* Exercise:
Beneath this instruction is a listing; print exactly the lines in it starting at the line that contains "Bi2Te2S (R-3m): band" and going through the line that contains "index of refraction".

* Given records:
------------------------------------------------
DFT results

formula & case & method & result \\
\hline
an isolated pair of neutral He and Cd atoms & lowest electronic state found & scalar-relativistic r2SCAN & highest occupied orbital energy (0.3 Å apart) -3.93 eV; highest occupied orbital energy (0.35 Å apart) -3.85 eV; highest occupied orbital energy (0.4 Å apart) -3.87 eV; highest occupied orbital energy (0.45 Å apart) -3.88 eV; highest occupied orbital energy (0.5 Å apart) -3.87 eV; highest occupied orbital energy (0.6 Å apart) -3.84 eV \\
------------------------------------------------
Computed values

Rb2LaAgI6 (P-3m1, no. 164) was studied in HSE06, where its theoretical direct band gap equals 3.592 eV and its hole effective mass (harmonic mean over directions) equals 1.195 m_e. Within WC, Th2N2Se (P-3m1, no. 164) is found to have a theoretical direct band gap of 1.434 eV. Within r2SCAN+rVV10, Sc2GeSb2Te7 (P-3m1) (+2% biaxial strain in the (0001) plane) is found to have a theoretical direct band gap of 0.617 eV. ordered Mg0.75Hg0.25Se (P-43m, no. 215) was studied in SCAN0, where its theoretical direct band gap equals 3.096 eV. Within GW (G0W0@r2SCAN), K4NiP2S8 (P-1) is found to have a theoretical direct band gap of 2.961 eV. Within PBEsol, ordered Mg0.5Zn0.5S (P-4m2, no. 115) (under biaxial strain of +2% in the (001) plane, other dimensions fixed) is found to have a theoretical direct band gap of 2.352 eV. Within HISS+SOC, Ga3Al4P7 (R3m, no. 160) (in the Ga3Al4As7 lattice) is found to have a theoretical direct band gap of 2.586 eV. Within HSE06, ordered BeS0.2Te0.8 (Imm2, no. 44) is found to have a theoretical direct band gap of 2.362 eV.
------------------------------------------------
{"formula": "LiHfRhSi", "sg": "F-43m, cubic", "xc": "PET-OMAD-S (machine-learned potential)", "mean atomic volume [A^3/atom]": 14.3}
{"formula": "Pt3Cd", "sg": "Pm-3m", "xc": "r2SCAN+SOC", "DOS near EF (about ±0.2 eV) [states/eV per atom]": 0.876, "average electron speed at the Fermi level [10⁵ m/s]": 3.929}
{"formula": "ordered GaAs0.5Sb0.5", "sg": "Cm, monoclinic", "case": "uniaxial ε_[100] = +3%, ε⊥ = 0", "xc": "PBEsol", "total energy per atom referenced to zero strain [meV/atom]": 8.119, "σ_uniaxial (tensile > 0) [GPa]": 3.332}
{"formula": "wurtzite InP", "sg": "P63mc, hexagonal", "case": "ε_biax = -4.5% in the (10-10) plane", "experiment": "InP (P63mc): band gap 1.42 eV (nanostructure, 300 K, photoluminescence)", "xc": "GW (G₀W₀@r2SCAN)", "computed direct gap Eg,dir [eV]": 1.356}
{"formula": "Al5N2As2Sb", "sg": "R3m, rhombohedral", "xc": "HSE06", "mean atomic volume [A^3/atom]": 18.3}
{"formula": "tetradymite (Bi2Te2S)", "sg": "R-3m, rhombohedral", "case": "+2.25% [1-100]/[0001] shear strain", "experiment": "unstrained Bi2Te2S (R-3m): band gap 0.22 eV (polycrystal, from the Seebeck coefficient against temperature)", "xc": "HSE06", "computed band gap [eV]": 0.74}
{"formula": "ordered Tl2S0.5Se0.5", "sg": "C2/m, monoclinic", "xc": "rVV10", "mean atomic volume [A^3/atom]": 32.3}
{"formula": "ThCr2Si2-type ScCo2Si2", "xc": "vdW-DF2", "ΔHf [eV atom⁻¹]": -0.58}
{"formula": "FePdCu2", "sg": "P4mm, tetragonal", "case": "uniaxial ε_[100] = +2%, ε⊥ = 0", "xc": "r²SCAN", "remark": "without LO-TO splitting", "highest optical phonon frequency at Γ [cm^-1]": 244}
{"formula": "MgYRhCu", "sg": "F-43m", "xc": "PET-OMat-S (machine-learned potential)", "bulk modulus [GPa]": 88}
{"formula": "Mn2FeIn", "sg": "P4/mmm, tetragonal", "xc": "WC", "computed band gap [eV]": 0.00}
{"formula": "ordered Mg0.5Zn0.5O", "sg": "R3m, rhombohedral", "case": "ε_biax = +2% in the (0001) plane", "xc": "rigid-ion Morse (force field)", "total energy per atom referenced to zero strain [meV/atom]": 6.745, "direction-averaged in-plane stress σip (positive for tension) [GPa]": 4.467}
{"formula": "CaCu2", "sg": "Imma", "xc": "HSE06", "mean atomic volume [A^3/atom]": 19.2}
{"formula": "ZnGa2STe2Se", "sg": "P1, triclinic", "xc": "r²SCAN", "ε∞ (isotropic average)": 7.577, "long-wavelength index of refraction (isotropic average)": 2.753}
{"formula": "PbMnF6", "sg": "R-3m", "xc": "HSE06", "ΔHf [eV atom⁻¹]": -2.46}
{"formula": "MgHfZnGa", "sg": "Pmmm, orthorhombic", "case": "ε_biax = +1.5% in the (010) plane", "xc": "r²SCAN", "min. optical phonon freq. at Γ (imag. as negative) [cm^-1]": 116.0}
------------------------------------------------
* Task answer:
{"formula": "tetradymite (Bi2Te2S)", "sg": "R-3m, rhombohedral", "case": "+2.25% [1-100]/[0001] shear strain", "experiment": "unstrained Bi2Te2S (R-3m): band gap 0.22 eV (polycrystal, from the Seebeck coefficient against temperature)", "xc": "HSE06", "computed band gap [eV]": 0.74}
{"formula": "ordered Tl2S0.5Se0.5", "sg": "C2/m, monoclinic", "xc": "rVV10", "mean atomic volume [A^3/atom]": 32.3}
{"formula": "ThCr2Si2-type ScCo2Si2", "xc": "vdW-DF2", "ΔHf [eV atom⁻¹]": -0.58}
{"formula": "FePdCu2", "sg": "P4mm, tetragonal", "case": "uniaxial ε_[100] = +2%, ε⊥ = 0", "xc": "r²SCAN", "remark": "without LO-TO splitting", "highest optical phonon frequency at Γ [cm^-1]": 244}
{"formula": "MgYRhCu", "sg": "F-43m", "xc": "PET-OMat-S (machine-learned potential)", "bulk modulus [GPa]": 88}
{"formula": "Mn2FeIn", "sg": "P4/mmm, tetragonal", "xc": "WC", "computed band gap [eV]": 0.00}
{"formula": "ordered Mg0.5Zn0.5O", "sg": "R3m, rhombohedral", "case": "ε_biax = +2% in the (0001) plane", "xc": "rigid-ion Morse (force field)", "total energy per atom referenced to zero strain [meV/atom]": 6.745, "direction-averaged in-plane stress σip (positive for tension) [GPa]": 4.467}
{"formula": "CaCu2", "sg": "Imma", "xc": "HSE06", "mean atomic volume [A^3/atom]": 19.2}
{"formula": "ZnGa2STe2Se", "sg": "P1, triclinic", "xc": "r²SCAN", "ε∞ (isotropic average)": 7.577, "long-wavelength index of refraction (isotropic average)": 2.753}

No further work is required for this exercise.